Back in April, then-Tokyo Gov. Naoki Inose proudly announced a grand scheme to launch a 24-hour bus service in the capital. Little did he imagine that his pet project would be getting off the ground just as he was resigning over a scandal.
Around 1 a.m. Dec. 21, a line was waiting in front of Tokyu Plaza at JR Shibuya Station for the launch of the all-night bus service to Roppongi. Run by the Tokyo Metropolitan Government, the bus will allow people to travel between two of Tokyo’s most popular nightlife spots once an hour for ¥400, double the usual fare.
The all-night bus service is aimed at making nighttime travel more affordable and convenient, and at boosting Tokyo’s profile ahead of the 2020 Olympics, according to the Transportation Bureau. For now, it is being offered only in the early hours of Saturday to gauge interest and demand.

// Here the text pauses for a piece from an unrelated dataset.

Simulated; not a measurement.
{"formula": "In2S3", "space_group": "Pbam", "property": "relaxed structure and formation energy", "method": {"name": "r²SCAN+rVV10", "program": "dft", "known_error": "On layered crystals in our tests, it missed measured formation enthalpies by 0.08 eV per atom and volumes by 1.9% on average. Its competing phases and elements may have used any of our builds. Put on one zero, their energies agreed within 0.13 meV per atom in nine of ten, but about one magnetic run in fifty ended in another state."}, "notes": ["The hull is built from a list of measured and predicted phases of these elements, in the same method. Most of those were relaxed by a learned potential and then loosely by DFT, which in a few left the potential's cell as it was.", "A label such as In1 counts that element's sites, in the structure's order.", "The formation energy is relative to fcc In and orthorhombic S₈.", "The gap in r²SCAN+rVV10 is typically 20 to 30% too narrow, by our tests."], "structure": {"cell": {"a": 9.534, "b": 13.2, "c": 3.796}, "sites": [["In", "4g", 0.2414, 0.2411, 0], ["In", "4h", 0.2211, 0.9633, 0.5], ["S", "4g", 0.0726, 0.8804, 0], ["S", "4g", 0.1661, 0.5695, 0], ["S", "4h", 0.1061, 0.3119, 0.5]], "relaxed_in": "r²SCAN+rVV10", "before_relaxation": {"source": "a calculated one from the Open Quantum Materials Database", "space_group": "P2_1/c", "cell": {"a": 3.829, "b": 10.309, "c": 13.303, "beta": 90.16}, "sites": [["In", "4e", 0.0074, 0.2405, 0.2481], ["In", "4e", 0.4916, 0.7204, 0.5335], ["S", "4e", 0.0082, 0.0828, 0.8831], ["S", "4e", 0.0081, 0.1773, 0.5753], ["S", "4e", 0.492, 0.6128, 0.1827]]}}, "values": {"formation_energy_eV_per_atom": -0.7, "energy_above_hull_meV_per_atom": 73, "cohesive_energy_eV_per_atom": 3.6, "band_gap_eV": 1.61, "gap_is_direct": false, "least_direct_gap_eV": 1.64, "density_g_per_cm3": 4.53, "volume_Å3_per_atom": 23.89, "magnetic_order": "none", "dimensions_of_bonding": 2, "is_polar": false, "nearest_neighbours_Å": {"In–S": 2.43}, "neighbours": {"In1": "4 S (1 at 2.43, 2 at 2.48 and 1 at 2.55 Å) [InS₄, with angles of 95, 100, 115 and 123°]", "In2": "5 S (3 at 2.59 and 2 at 2.61 Å) [InS₅ square pyramid]", "S1": "3 In (1 at 2.55 and 2 at 2.61 Å)", "S2": "3 In (1 at 2.43 and 2 at 2.59 Å)", "S3": "3 In (2 at 2.48 and 1 at 2.59 Å)"}, "shortest_distances_of_other_pairs_Å": {"In–In": 3.51}, "lowest_mixture_of_other_formulas": [{"formula": "In11S16", "space_group": "P-4m2", "share_of_atoms": 0.982, "formation_energy_eV_per_atom": -0.751, "structure_is_from": "the Materials Project"}, {"formula": "S", "share_of_atoms": 0.018}], "energy_above_that_mixture_meV_per_atom": 38}, "measured": ["Measured on In2S3 (I41/amd): band gap 2.1 eV.", "Measured on In2S3 (β, I41/amd): band gap 2.0 eV (direct).", "Measured on In2S3 (beta, tetragonal, I41/amd): band gap 2.0 eV (single crystal, optical absorption).", "Measured on In2S3 (I41/amd): cohesive energy 3.45 eV per atom (heats of formation).", "Measured on In2S3 (I41/amd): density 4.63 g/cm³.", "Measured on In2S3 (I41/amd): formation enthalpy -356 kJ/mol.", "Measured on In2S3 (I41/amd): formation enthalpy -355.8 kJ/mol (298 K).", "Measured on In2S3 (I41/amd): formation enthalpy -82.8 kcal/mol, or -0.718 eV/atom (Knudsen mass spectrometry).", "Measured on In2S3 (β, I41/amd): smallest direct gap 2.0 eV (300 K, optical).", "Measured on In2S3 (β, tetragonal, spinel type, I41/amd): smallest direct gap 2.03 eV.", "Measured on In2S3 (R-3c): volume 21.83 Å³/atom (diffraction)."], "notes_on_the_results": {"notes": ["DFT reaches this structure both by itself and after a learned potential has taken the relaxation's first steps. No distortion of lower symmetry was looked for, except any that an order of spins or orbitals brings, so the crystal may be unstable against one.", "The crystal's relaxation began in space group P2_1/c with 20 atoms in the primitive cell, and ended within 0.03 Å of the higher symmetry of space group Pbam.", "Through its 4 S, In1 shares edges with 2 In, and corners with 4 In (In–S–In 100 to 111°). Through its 5 S, In2 shares edges with 4 In, and corners with 2 In (In–S–In 111°).", "The strongest bonds, judged by their lengths, form layers, and the shortest contact between those is In–S at 3.40 Å.", "The crystal lies 73 meV per atom above another structure of this formula, a measured one (COD 4000813) in space group I4_1/amd. That structure has a formation energy of −0.772 eV per atom and 23.7 Å³ per atom, and is listed with 40 atoms in its primitive cell. On its own mesh of k-points, that structure's gap is 1.5 eV in r²SCAN+rVV10.", "No moments survive from a start with parallel spins.", "The band gap is indirect, from a point near k = (0, 0, 0.14) to Γ. At their nearest, the two edges' k-points lie 0.24 Å⁻¹ apart. The least direct gap lies at Γ. Here k is in the reciprocal axes of the conventional cell."]}, "run_times": {"relaxation_and_ground_state": ["The learned potential PET-MAD, first guess at the structure, which DFT may not use (20 atoms): 14 s on 4 vCPUs (AMD EPYC).", "r²SCAN+rVV10 single point, 2 runs (20 atoms, 20 k-points, spin-polarised): 6 to 8 s each on 16 vCPUs.", "r²SCAN+rVV10 relaxation, 4 runs (20 atoms): from 8 s (12 k-points, 4 steps) to 30 s (84 k-points, 2 steps) on 16 vCPUs, summing to 68 s.", "r²SCAN+rVV10 single point with band energies, 2 runs (20 atoms, 20 k-points): 6 s (bands at 24 k-points) and 19 s (bands at 71 k-points) on 16 vCPUs.", "Together these used 29 vCPU-minutes."]}}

The service got off to a festive start at 1:10 a.m. as the bus, packed with well over 40 passengers ranging from partygoers to talkative university students and slightly drunk office workers, headed out to great fanfare. The jovial mood prevailed during the roughly 20-minute ride.
Arriving in Roppongi, the passengers disembarked near Azabu Police Station to be greeted by a swarm of reporters and a security guard. According to the Transportation Bureau, 283 people, including reporters and city bureaucrats, used the bus that night.
A bevy of young women, all sporting Santa Claus scarves, said they were headed to a nightclub for a Christmas party. When told this would be the first run of Tokyo’s all-night bus service, they celebrated.
“I think this will be awesome!” said one of the women, a 24-year-old who only identified herself by her last name, Kamiya. “I would say a bus is much more convenient for me than a taxi because it’s cheaper,” she said. Her 22-year-old companion, who only wished to be identified as Satsuki, agreed.
“We originally thought about using a taxi, but then realized there were too many people waiting to catch one,” she said.
A self-acknowledged bus aficionado, Toshio Gunji, 49, welcomed the initiative.
The pub employee predicted that the nascent bus service would find a following in younger people eager to go clubbing at all hours.
Despite Gunji’s assertion, however, the passengers that night seemed to skew toward men and the middle-aged as the night went on, many of them white-collar workers.
One of them, Atsushi Nakayama, 38, was merely riding out of frustration. He’d missed the last train in Roppongi and was unable to hail a cab. So he just decided to try his luck somewhere else.
Many of the men who boarded the bus in Shibuya and Roppongi were doing the same, saying they didn’t want to stand in long lines freezing to death waiting for a yearend taxi and were simply using the bus to relocate to somewhere with better odds.
It didn’t work. A pair of office workers who identified themselves as Kobayashi, 36, and Masuda, 28, rode the bus to Shibuya, desperate to find a taxi home. When they got off the bus, they uttered a groan of disappointment. The cab situation was just as bad.
“At this time of the year, it’s very difficult to grab a taxi because lots of salarymen are obviously busy attending yearend parties,” said Kobayashi, predicting demand for the all-night bus would probably sink once the “bonenkai” rush is over.
Another businessman, 45, echoed that view.
“Unless they expand the service beyond a Shibuya-Roppongi route, I don’t think the service will be able to establish a solid following,” he said.
The all-night service might also entice men to work even longer past the last train, he cautioned.
A foreign man in his 40s, meanwhile, said he would rather see the subways run all night.
According to Tokyo transportation official Yoshinori Nishikawa, however, that option isn’t in the cards. Subways and trains, he said, need to undergo maintenance during the night. This requires the electricity to be turned off.
“So it’ll be extremely hard to realize that, given the technical difficulties,” he said.
To ride the metro night bus from Shibuya, go to stop 18 (between Tokyu Plaza and west exit of JR Shibuya Station, near the highway) or stop 51 (by Tokyu Toyoko department store on the east side of the station, across from Mizuho Bank). In Roppongi, the stop is between Mitsui Sumitomo Bank and Azabu Police Station, between the main crossing and Roppongi Hills.